Exercise details: List all five things that, according to the text on authority at distance, you will start to see about authority once you look for where it affects you in your day to day life.

Passage:
___

After a lot of work over the last few years, I have started to describe myself as "an artist, social researcher, and activist from Leyland, Central Lancashire". I do this because I see a need to weave together art, research, activism, and local communities.
Our current situation is contingent on a few key factors. One of these 
is "authority at distance", that there are people who are geographically 
and relationally removed from us, but who feel they have the right to 
make decisions for us, and we feel we have to accept these decisions. 
This mechanism itself is contingent on both fear, and a defeatist lack 
of creativity. The fear is that if we don't do what we're told, or if we 
do something different without prior approval, then we will be punished 
or sanctioned. The defeatist lack of creativity is that when we are 
subjected to authority, we give in to a feeling that there is nothing we 
can do, and we accept it, instead of trying to think of ways we can do 
things differently, perhaps even resist.
I invite everyone on this list to take 10 minutes out of your day and 
ask yourself "when was I subjected to authority at distance?"
Here are some of my own answers:

- When my GP kept stonewalling me for 18 months, refusing to do my blood tests or prescribe my hormones for my transition, because they were afraid of being accused of malpractice, because of a lack of formal approval by the next layer up of our health system.
- Getting my ID checked when buying beer, even though the cashier was a 
friend, because they have to comply with the company's policy or risk 
being fired.
- Having to scan a train ticket to get through the automated barriers at 
stations.
- Struggling to get my bicycle through 'modal filters' on the footpaths 
and cycleways around me, because someone at the council decided that 
every cyclist should have to dismount there.
- Arguing with private security at Manchester Pride that, no, they don't 
have a right to search my bag, and I don't have to let them, because 
it's a public street and I have a right of access.
I could go on. I believe that once you start to look for where you are 
affected by authority in your day to day life, you will start to see: 
that it is pervasive; that it has negative impacts on ourselves and 
other people; that a lot of it is distant; that a lot of it depends on a 
chain of people all playing along; and that a lot of it is mediated by 
fear at each step in that chain.
It is from making these observations and understandings over the last 20 
years that have led me to an anti-authoritarian ethos: a belief that 
authority itself is a problem and that authority in all its forms must 
be destroyed.
I think there are at least three different components to 
anti-authoritarian praxis, and things we can do to respond to authority 
when we encounter it.
The first is to try and understand. We should seek to know who has made 
a decision, why they have made that decision, and why the people closest 
to us in the chain feel they have to enforce that decision.
The second is to build convivial and informal relationships with people 
in those chains. It's easy to get pissed off with people who are trying 
to tell you want to do, and to just tell them to fuck off. But the vast 
majority of people in the chain of authority are also powerless, and 
acting out of either a fear of sanction, or an inability or 
unwillingness to see how things could be different. If we can relate to 
each other sincerely as fellow humans, and not as subjects and 
enforcers, then we build a desire to help each other and to overcome the 
fear, and to work together in solidarity to resist authority at multiple 
links in these chains.
The third is to resist. Find ways to avoid authority, and ways to 
actively participate in dismantling it. We talk about this step too much 
without putting understanding and conviviality in place first.

___

Information supplied:
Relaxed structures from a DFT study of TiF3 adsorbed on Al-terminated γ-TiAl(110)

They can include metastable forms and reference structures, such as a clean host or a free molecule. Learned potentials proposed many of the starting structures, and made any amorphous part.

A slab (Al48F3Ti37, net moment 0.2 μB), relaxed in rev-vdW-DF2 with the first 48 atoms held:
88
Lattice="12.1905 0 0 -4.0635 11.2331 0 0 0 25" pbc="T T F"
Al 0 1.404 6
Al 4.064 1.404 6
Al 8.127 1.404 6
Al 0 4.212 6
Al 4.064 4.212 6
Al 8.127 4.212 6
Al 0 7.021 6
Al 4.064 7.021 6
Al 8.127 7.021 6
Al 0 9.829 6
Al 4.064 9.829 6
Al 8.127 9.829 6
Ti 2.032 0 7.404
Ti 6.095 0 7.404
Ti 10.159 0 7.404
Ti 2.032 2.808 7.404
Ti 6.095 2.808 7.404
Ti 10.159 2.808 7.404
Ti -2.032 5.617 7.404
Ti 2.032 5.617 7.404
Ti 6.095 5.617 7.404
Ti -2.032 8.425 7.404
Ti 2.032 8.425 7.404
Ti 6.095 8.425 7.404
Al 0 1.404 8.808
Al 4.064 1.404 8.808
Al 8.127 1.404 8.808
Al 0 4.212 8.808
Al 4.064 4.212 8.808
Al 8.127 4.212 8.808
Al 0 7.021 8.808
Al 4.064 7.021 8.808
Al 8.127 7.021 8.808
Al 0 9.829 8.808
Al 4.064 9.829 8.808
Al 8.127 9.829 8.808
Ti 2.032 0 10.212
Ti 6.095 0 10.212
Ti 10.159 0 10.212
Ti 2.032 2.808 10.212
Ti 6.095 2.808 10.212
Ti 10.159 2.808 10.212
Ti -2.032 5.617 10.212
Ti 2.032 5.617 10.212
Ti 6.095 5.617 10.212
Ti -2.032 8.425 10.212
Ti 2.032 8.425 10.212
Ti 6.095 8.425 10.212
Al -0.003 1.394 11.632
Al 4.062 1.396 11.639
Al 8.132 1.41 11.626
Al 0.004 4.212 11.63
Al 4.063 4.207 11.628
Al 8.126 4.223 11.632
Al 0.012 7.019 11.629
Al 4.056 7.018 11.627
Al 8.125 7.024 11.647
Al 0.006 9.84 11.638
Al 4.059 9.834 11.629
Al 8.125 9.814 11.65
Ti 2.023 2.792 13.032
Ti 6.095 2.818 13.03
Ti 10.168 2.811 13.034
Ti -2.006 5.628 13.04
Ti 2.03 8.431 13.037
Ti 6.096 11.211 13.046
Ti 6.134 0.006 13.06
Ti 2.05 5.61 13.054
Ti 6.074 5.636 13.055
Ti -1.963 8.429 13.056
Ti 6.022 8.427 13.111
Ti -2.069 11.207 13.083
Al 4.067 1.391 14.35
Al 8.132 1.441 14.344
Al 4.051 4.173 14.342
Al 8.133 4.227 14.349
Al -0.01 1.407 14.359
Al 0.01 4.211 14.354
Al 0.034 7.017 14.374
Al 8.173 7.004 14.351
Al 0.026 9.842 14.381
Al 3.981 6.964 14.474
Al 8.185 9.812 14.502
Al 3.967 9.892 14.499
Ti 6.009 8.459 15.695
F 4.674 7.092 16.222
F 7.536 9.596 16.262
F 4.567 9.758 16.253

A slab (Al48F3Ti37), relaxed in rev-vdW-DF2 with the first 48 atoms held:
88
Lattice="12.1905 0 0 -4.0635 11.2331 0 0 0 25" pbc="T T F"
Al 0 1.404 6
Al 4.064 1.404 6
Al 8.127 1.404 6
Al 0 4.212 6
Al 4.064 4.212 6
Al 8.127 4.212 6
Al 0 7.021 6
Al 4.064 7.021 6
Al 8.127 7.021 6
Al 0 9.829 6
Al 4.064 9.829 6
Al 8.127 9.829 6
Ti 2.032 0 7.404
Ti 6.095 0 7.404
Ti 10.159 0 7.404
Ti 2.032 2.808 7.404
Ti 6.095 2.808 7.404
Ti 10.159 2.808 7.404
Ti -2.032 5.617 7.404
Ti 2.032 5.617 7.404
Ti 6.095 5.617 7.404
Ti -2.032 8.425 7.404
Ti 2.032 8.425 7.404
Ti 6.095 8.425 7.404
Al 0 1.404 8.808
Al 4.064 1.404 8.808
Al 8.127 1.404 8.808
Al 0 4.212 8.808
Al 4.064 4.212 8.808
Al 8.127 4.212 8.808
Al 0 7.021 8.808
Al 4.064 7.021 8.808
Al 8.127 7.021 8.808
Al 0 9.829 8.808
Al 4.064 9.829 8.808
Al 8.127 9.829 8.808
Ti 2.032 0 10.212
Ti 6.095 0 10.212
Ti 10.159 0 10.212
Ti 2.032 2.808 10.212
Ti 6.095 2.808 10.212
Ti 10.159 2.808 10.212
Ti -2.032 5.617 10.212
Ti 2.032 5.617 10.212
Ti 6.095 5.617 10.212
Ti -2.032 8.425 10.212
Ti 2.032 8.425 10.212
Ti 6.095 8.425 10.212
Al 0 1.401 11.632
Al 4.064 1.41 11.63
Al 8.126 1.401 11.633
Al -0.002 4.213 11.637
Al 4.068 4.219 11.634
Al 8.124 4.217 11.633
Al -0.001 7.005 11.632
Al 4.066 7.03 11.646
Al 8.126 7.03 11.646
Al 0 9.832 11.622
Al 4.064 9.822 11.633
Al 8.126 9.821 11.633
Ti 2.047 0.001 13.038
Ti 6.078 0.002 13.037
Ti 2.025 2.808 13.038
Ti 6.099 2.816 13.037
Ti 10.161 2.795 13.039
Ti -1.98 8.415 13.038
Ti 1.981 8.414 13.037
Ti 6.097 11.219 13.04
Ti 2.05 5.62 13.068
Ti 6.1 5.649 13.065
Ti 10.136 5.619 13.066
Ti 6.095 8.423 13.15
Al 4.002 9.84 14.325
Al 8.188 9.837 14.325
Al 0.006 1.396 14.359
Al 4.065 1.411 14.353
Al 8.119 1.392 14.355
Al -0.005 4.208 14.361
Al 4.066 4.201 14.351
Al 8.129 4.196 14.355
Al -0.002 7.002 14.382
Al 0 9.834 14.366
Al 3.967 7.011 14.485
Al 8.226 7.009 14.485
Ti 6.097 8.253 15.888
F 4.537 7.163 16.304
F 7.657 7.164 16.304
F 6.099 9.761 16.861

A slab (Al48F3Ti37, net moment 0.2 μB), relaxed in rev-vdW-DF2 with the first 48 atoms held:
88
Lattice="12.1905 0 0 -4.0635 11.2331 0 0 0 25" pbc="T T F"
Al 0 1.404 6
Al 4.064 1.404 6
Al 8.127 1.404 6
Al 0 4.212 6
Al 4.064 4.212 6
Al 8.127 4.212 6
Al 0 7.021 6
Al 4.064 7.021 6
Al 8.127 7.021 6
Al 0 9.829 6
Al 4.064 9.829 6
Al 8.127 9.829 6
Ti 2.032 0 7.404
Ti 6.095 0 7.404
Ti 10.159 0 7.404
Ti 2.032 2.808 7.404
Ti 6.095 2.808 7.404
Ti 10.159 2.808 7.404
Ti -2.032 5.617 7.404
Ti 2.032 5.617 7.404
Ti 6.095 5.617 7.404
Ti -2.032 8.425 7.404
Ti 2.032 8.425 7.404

___

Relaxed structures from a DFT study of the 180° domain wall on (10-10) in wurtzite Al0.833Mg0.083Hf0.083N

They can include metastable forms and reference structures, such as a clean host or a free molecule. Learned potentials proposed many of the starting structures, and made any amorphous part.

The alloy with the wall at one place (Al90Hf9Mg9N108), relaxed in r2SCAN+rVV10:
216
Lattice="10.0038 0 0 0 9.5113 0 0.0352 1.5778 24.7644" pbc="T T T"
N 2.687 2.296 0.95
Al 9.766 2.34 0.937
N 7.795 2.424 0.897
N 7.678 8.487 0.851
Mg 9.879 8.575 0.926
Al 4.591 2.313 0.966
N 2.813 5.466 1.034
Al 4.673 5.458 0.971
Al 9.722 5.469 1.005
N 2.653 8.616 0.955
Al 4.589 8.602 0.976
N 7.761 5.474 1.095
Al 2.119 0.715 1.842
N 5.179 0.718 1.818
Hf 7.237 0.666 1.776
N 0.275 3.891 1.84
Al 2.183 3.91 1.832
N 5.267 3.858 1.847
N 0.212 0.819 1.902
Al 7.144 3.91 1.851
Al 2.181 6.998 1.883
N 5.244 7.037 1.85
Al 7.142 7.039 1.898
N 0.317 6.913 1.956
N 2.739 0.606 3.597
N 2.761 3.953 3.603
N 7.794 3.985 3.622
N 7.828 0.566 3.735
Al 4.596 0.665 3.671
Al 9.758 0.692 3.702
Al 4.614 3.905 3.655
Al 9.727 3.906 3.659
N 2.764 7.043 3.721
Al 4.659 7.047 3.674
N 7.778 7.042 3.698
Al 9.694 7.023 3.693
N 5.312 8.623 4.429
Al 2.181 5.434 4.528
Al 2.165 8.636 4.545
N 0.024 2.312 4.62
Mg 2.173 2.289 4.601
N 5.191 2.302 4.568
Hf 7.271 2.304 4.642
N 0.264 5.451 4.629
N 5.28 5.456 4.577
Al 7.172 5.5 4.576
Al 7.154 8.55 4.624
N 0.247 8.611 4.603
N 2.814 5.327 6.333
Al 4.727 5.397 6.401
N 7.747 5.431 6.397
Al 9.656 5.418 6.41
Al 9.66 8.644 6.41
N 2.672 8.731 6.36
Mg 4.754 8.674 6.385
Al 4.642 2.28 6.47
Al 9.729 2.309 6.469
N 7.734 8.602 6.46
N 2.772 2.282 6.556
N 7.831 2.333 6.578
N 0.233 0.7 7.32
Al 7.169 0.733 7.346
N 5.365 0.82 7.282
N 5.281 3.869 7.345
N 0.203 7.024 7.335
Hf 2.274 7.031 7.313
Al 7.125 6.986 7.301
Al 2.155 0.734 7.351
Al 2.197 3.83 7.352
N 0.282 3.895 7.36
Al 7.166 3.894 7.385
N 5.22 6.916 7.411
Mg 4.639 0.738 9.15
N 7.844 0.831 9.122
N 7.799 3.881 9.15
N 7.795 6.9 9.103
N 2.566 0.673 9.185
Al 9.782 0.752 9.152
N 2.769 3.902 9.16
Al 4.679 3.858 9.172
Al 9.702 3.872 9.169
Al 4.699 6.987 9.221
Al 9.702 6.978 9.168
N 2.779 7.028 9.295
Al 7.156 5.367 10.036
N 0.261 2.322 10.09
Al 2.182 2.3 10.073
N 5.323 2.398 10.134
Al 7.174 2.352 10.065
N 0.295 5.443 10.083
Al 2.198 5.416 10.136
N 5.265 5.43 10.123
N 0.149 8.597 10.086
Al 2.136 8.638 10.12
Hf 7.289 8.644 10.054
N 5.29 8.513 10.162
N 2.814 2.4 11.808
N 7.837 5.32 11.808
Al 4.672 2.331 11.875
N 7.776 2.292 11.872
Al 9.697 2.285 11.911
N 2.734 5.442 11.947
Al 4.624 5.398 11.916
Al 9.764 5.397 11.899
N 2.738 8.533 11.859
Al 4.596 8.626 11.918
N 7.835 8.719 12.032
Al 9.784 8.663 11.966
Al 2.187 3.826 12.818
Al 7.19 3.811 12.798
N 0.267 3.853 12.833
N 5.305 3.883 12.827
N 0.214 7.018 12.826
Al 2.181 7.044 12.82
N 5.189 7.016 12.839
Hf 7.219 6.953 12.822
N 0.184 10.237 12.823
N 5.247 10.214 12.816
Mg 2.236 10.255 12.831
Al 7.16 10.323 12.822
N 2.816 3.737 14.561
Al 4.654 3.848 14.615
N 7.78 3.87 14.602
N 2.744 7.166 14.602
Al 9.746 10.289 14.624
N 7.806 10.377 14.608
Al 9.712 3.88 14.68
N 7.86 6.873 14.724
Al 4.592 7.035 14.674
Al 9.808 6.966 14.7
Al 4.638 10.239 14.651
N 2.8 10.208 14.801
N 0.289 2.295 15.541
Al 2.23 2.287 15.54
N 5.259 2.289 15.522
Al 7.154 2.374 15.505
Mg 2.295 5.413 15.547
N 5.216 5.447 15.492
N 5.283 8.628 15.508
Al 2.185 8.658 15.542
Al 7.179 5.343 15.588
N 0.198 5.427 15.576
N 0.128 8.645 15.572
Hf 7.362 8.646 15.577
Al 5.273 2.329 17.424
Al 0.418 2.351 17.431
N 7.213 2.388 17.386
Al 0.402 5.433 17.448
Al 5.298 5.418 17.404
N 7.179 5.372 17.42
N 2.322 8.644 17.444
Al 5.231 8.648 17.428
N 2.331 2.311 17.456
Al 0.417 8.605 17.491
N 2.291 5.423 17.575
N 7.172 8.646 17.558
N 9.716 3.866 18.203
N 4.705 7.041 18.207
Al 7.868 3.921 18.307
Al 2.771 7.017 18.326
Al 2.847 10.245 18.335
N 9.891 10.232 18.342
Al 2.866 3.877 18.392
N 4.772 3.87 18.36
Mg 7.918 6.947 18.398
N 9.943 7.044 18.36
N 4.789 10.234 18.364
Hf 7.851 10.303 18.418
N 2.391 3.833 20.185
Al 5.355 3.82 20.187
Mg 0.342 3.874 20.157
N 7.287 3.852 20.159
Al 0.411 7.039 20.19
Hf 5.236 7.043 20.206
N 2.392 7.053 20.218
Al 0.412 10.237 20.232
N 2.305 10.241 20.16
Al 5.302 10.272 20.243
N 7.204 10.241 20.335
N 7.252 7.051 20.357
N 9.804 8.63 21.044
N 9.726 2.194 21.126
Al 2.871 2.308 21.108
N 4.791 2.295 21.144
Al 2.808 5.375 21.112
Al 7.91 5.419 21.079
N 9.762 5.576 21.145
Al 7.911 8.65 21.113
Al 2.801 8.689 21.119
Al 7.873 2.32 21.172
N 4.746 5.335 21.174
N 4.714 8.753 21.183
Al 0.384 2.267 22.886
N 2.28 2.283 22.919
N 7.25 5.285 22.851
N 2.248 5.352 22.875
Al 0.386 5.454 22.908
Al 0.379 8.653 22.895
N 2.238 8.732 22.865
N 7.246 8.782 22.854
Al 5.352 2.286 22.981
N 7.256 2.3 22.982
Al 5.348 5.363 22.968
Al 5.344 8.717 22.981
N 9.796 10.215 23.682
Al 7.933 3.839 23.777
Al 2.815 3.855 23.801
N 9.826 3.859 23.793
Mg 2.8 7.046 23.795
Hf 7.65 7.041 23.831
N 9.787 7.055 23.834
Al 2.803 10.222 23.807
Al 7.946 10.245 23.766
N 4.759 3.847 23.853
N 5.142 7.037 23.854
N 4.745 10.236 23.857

___

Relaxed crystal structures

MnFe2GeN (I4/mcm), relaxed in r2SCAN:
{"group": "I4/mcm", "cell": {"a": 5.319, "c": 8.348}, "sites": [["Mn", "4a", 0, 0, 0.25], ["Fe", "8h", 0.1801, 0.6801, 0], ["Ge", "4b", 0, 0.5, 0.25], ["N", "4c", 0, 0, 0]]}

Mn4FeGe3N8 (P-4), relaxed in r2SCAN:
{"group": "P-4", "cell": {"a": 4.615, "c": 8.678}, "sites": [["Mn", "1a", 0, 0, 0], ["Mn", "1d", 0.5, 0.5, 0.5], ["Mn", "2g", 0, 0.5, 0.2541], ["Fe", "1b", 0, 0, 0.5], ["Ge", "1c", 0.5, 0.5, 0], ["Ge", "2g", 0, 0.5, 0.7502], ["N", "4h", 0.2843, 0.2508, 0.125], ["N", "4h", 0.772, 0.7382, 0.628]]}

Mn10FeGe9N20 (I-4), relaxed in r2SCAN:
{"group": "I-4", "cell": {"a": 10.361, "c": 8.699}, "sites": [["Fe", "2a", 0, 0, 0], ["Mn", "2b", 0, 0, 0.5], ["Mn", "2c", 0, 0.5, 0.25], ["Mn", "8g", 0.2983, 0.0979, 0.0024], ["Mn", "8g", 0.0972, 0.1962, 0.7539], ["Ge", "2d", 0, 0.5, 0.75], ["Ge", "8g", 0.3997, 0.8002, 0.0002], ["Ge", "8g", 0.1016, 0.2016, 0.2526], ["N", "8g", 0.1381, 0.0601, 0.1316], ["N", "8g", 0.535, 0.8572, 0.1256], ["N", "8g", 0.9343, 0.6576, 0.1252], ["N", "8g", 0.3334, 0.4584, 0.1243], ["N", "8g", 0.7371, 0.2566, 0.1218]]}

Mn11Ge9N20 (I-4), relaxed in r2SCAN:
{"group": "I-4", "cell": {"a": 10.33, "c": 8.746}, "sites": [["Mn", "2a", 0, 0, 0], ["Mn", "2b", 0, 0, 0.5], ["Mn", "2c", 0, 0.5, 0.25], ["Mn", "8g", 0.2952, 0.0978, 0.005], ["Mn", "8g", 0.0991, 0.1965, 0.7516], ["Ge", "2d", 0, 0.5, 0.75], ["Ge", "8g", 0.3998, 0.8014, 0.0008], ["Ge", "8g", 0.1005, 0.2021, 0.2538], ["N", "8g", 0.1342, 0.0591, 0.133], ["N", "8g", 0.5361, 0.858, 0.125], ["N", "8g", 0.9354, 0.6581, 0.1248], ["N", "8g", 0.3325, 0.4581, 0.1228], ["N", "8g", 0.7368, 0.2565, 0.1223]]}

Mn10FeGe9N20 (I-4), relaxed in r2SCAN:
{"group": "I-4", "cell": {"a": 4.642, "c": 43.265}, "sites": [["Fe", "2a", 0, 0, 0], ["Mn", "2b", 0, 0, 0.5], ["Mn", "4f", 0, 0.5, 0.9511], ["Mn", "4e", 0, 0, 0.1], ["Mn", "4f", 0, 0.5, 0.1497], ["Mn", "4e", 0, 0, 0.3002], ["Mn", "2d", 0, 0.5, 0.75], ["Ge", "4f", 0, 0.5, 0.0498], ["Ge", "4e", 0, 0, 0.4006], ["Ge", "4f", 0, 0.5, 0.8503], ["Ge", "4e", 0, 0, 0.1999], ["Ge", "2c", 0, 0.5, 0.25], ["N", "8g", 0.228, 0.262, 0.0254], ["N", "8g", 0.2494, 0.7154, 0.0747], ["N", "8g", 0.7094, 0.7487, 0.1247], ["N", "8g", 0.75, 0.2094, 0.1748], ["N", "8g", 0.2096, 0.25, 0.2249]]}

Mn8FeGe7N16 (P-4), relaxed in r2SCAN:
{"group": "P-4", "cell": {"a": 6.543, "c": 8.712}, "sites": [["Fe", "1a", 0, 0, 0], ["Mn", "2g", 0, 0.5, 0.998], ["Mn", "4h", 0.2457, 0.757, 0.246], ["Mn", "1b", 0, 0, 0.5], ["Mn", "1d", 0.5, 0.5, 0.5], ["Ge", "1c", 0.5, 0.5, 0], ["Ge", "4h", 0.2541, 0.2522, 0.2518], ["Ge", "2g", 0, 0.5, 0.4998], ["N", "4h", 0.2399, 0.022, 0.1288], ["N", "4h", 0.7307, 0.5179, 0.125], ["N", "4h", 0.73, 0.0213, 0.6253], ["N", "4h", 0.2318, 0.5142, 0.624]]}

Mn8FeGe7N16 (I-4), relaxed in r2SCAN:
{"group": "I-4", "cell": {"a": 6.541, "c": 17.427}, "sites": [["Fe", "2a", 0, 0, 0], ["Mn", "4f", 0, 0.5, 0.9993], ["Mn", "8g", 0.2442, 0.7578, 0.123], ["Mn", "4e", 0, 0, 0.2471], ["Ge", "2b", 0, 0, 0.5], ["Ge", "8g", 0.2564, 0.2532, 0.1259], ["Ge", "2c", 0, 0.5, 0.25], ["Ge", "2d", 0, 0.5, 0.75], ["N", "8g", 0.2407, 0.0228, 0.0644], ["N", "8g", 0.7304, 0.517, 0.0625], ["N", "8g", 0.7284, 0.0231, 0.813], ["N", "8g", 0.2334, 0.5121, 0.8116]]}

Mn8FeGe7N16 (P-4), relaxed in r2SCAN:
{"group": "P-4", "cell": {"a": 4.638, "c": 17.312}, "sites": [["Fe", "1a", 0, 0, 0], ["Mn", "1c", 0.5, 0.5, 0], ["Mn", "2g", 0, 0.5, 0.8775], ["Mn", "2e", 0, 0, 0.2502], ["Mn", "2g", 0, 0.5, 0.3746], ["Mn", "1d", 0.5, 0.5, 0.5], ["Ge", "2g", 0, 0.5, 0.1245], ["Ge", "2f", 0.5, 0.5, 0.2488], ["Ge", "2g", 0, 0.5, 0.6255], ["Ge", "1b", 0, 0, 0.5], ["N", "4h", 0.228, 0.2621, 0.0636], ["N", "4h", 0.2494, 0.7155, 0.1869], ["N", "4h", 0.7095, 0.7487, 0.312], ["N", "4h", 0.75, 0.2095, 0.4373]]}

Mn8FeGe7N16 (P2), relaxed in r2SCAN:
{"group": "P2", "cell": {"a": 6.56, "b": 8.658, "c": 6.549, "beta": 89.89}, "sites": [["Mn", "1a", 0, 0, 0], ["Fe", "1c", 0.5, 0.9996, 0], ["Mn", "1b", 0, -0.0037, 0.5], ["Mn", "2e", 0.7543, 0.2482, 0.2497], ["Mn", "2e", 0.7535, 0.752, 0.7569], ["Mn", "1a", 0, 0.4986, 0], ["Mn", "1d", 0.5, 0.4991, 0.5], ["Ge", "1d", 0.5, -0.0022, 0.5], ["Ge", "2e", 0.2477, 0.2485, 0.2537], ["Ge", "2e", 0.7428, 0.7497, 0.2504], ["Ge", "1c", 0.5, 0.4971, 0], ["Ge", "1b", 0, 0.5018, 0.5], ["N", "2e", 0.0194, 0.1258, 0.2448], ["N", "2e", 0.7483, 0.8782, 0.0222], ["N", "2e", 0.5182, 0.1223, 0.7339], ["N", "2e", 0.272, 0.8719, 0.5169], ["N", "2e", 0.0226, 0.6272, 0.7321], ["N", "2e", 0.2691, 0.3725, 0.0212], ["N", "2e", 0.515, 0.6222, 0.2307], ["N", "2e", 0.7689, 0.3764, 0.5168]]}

___

Reply: You will start to see that authority is pervasive. You will see that it has negative impacts on ourselves and other people. You will see that a lot of it is distant. You will see that a lot of it depends on a chain of people all playing along. You will see that a lot of it is mediated by fear at each step in that chain.